On a more negative note, I did have some issues with characterisation in this chapter. Once again, the culprit here was the need to change characters. You see, the plan originally was that Dawn did indeed leave the bunks along with Abi and that consequently it was she who Abi is talking with in the opening scene instead of Kara. However, not only did this mean that I then had to find something for Dawn to do after she’d escaped but that something kept getting in the way of Abi’s story. It also meant that the relationship between Abi and Dawn was kind of overshadowing Kara, who, less we forget, is the girl that’s about to marry the Captain. A far more important plot point to focus on.

So… I changed it. Dawn’s dialogue moved to Kara and in turn, of course, it had to be heavily rewritten due to how different Dawn and Kara are as people. I think I managed to make it work but in all honesty, Kara is a very difficult character to pin down at the best of times so I’m still not 100% happy with my efforts. She’s one of those characters who is both quiet and innocent but at the same time harbours a real bitchy side. It’s hard to get a balance between those two halves especially when she’s filling in the part left by another character.

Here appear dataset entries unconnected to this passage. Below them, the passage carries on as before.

Simulation summary

* Ac6IrI10 (P-1): r2SCAN+rVV10 formation energy per atom -1.55 eV atom⁻¹
* Sr2FeUO6 (P21/c): r2SCAN+U formation energy per atom -3.00 eV atom⁻¹
* orthorhombic F1 Mo3 O5 (No. 31): DFT (PBE) formation energy per atom -1.85 eV atom⁻¹
* monoclinic Fe2 O3 (No. 12): r2SCAN+U+rVV10 formation energy per atom -1.66 eV atom⁻¹; vs experiment: Fe2 O3 (α, R-3c): formation enthalpy -824.2 kJ/mol (298 K)
* tetragonal Ni1 Rh1 Si2 Sr1 (No. 119): r2SCAN meta-GGA formation energy per atom -0.72 eV atom⁻¹
* Th6Mn23-type Zr₆Fe₂₃: r2SCAN meta-GGA formation energy per atom -0.13 eV atom⁻¹
* Tm3AuO (Pm-3m): DFT (PBE) formation energy per atom -1.48 eV atom⁻¹
* rhombohedral Ge1 O3 Ti1 (No. 148): r2SCAN meta-GGA formation energy per atom -2.45 eV atom⁻¹
* tetragonal F11 Rb7 V2 (No. 139): r2SCAN+U formation energy per atom -2.98 eV atom⁻¹
* monoclinic F6 Fe1 Mg1 (No. 5): r2SCAN+U formation energy per atom -2.67 eV atom⁻¹
* tetragonal F1 S1 Sm1 (No. 129): DFT (PBE) formation energy per atom -3.00 eV atom⁻¹
* orthorhombic Cr1 Gd2 K1 S5 (No. 63): DFT (PBE) formation energy per atom -1.51 eV atom⁻¹
* rhombohedral La1 Mg3 Sb3 (No. 160): r2SCAN+rVV10 formation energy per atom -0.77 eV atom⁻¹
* rhombohedral O1 S1 Zr1 (No. 166): r2SCAN+rVV10 formation energy per atom -2.77 eV atom⁻¹
* orthorhombic Li1 N3 Si2 (No. 36): HSE06 hybrid DFT formation energy per atom -1.23 eV atom⁻¹
* tetragonal As1 Ir1 La1 (No. 109): r2SCAN meta-GGA formation energy per atom -1.18 eV atom⁻¹
* rhombohedral As2 K5 (No. 166): r2SCAN+rVV10 formation energy per atom -0.48 eV atom⁻¹
* KIrB (P63/mmc): r2SCAN meta-GGA formation energy per atom -0.10 eV atom⁻¹
* monoclinic In1 K1 Pt2 S6 (No. 12): r2SCAN meta-GGA formation energy per atom -0.74 eV atom⁻¹
* alpha-PbO2-type TiO₂: HSE06 hybrid DFT formation energy per atom -3.18 eV atom⁻¹; vs experiment: TiO2 (tetragonal): formation enthalpy -3.266 eV/atom (298 K)
* tetragonal B1 Li1 Mg1 N2 (No. 119): r2SCAN meta-GGA formation energy per atom -1.08 eV atom⁻¹
* monoclinic Mn1 O3 Y1 (No. 11): r2SCAN+U formation energy per atom -2.99 eV atom⁻¹
* trigonal As1 Hg3 I1 Se4 (No. 159): r2SCAN+D4 formation energy per atom -0.20 eV atom⁻¹
* RbLuTe2 (R-3m): DFT (PBE) formation energy per atom -1.32 eV atom⁻¹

{"formula": "RhPSe", "sg": "P2_13", "xc": "r2SCAN meta-GGA", "hole effective mass in the Fröhlich model [m0]": 0.41, "electron Fröhlich mass [m0]": 0.66}
{"formula": "AlScCO", "sg": "P6_3mc", "xc": "r2SCAN meta-GGA", "hole effective mass in the Fröhlich model [m0]": 0.92, "electron Fröhlich mass [m0]": 0.81}
{"formula": "ordered Hf0.25Zr0.75O2", "sg": "P-1", "xc": "r2SCAN meta-GGA", "hole effective mass in the Fröhlich model [m0]": 2.8, "electron Fröhlich mass [m0]": 2.1}
{"formula": "BiO2", "sg": "C2/c", "xc": "r2SCAN meta-GGA", "hole effective mass in the Fröhlich model [m0]": 2.8, "electron Fröhlich mass [m0]": 0.80}
{"formula": "ordered BeSn0.5Si0.5P2", "sg": "I-4", "xc": "r2SCAN meta-GGA", "hole effective mass in the Fröhlich model [m0]": 0.38, "electron Fröhlich mass [m0]": 0.36}
{"formula": "ZrGeO4", "sg": "I4_1/a", "xc": "r2SCAN meta-GGA", "hole effective mass in the Fröhlich model [m0]": 3.7, "electron Fröhlich mass [m0]": 1.3}
{"formula": "orthorhombic RhLaO3", "xc": "r2SCAN meta-GGA", "hole effective mass in the Fröhlich model [m0]": 2.0, "electron Fröhlich mass [m0]": 3.0}
{"formula": "orthorhombic GeS", "xc": "r2SCAN meta-GGA", "hole effective mass in the Fröhlich model [m0]": 1.2, "electron Fröhlich mass [m0]": 0.46}
{"formula": "Ba3SiO5", "sg": "I4/mcm", "xc": "r2SCAN meta-GGA", "hole effective mass in the Fröhlich model [m0]": 2.1, "electron Fröhlich mass [m0]": 2.3}
{"formula": "tungstenite (WS2)", "sg": "P6_3/mmc", "xc": "r2SCAN meta-GGA", "hole effective mass in the Fröhlich model [m0]": 0.67, "electron Fröhlich mass [m0]": 0.55}
{"formula": "α-ZnP2", "sg": "P4_32_12", "xc": "r2SCAN meta-GGA", "hole effective mass in the Fröhlich model [m0]": 0.59, "electron Fröhlich mass [m0]": 1.6}
{"formula": "CdP2", "sg": "Pna21", "xc": "r2SCAN meta-GGA", "hole effective mass in the Fröhlich model [m0]": 0.62, "electron Fröhlich mass [m0]": 0.53}
{"formula": "ordered Mg0.2Cd0.8O", "sg": "I-4", "xc": "r2SCAN meta-GGA", "hole effective mass in the Fröhlich model [m0]": 2.2, "electron Fröhlich mass [m0]": 0.16}
{"formula": "FeMg2H6", "sg": "Fm-3m", "xc": "r2SCAN meta-GGA", "hole effective mass in the Fröhlich model [m0]": 10, "electron Fröhlich mass [m0]": 1.0}
{"formula": "HgRb2S2", "sg": "Pbcm", "xc": "r2SCAN meta-GGA", "hole effective mass in the Fröhlich model [m0]": 4.7, "electron Fröhlich mass [m0]": 0.62}
{"formula": "SnZnAsP", "sg": "I2_12_12_1", "xc": "r2SCAN meta-GGA", "hole effective mass in the Fröhlich model [m0]": 0.44, "electron Fröhlich mass [m0]": 0.060}
{"formula": "BeZn3Se4", "sg": "P-43m", "xc": "r2SCAN meta-GGA", "hole effective mass in the Fröhlich model [m0]": 0.78, "electron Fröhlich mass [m0]": 0.16}
{"formula": "FeAsTe", "sg": "P21/c", "xc": "r2SCAN meta-GGA", "hole effective mass in the Fröhlich model [m0]": 1.2, "electron Fröhlich mass [m0]": 2.3}
{"formula": "orthorhombic TiCaO3", "xc": "r2SCAN meta-GGA", "hole effective mass in the Fröhlich model [m0]": 4.3, "electron Fröhlich mass [m0]": 1.0}
{"formula": "alpha-GeSe", "sg": "Pnma", "xc": "r2SCAN meta-GGA", "hole effective mass in the Fröhlich model [m0]": 1.3, "electron Fröhlich mass [m0]": 0.44}
{"formula": "SiC", "sg": "P3m1", "xc": "r2SCAN meta-GGA", "hole effective mass in the Fröhlich model [m0]": 1.3, "electron Fröhlich mass [m0]": 0.40}
{"formula": "InAgTeSe", "sg": "Cc", "xc": "r2SCAN meta-GGA", "hole effective mass in the Fröhlich model [m0]": 0.29, "electron Fröhlich mass [m0]": 0.063}
{"formula": "Ga2SrSe4", "sg": "Cccm", "xc": "r2SCAN meta-GGA", "hole effective mass in the Fröhlich model [m0]": 0.81, "electron Fröhlich mass [m0]": 0.36}
{"formula": "Sn3GeO8", "sg": "Immm", "xc": "r2SCAN meta-GGA", "hole effective mass in the Fröhlich model [m0]": 1.5, "electron Fröhlich mass [m0]": 0.23}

The Arkship Ulysses – Chapter 12

5 July 2014

Chapter 12: Sweet Release

POV character: Stuart

Length: 4,748 words

Read: Click here to read (PDF)

Synopsis:

Stuart is in a bad way. On the run from the law with a broken leg and a body weak with exhaustion, his only hope lies in following the strange voice in his head. What that voice is and where its taking him, Stuart has no idea, but now there are armed guards on his trail and Stuart is in no condition to second guess his situation. It’s going to take all his energy and guile just to face them and get out alive…

Notes:

A fun chapter to write.

Not only is it full of action and suspense but once again we get to see Stuart’s slow decent into whatever madness it is that’s taken hold of him.

There’s a big mystery going on at the centre of the chapter that I’m sure will raise a few questions in the reader’s mind but at the same time I was careful when writing it not to let that mystery overshadow the basic events that were going on. The important thing that’s happening here is that Stuart is struggling to escape captivity. Thinking up ways for him to convincingly do this while he’s trapped inside a maintenance shaft with a broken leg was pretty hard but overall satisfying.

One thing I should add about the writing process is that I actually wrote all of Stuart’s chapters back to back. Of course I’m editing the book in order but when I first sat down to write the chapters, I wrote all of Stuart’s plot first before turning my attention to the others.

My reason for doing this is simple. On the one hand Stuart’s plotline is the one that impacts least on the other three protagonists in the book so it was easy to write it separately without worrying about matters of continuity. More important than this, however, was the matter of consistency. In short, we’re seeing Stuart descend into madness right now and I really wanted to get it done right.

We’ve already seen one chapter in which Stuart feels disconnected from reality and then another in which he starts having hallucinations. Here, for the first time, we really see Stuart full on embracing the madness. He’s talking with the voice in his head even though he has no idea who or what it is and by the end of the chapter he’s completely relying on it for support.

Doing that while at the same time making it seem believable was a challenge to say the least. I felt I needed to write Stuart’s chapters back to back just so I could make this transition more organic and less jarring. After all, Stuart is still Stuart. Just because he seems mad now doesn’t make him any less the same character he’s always been.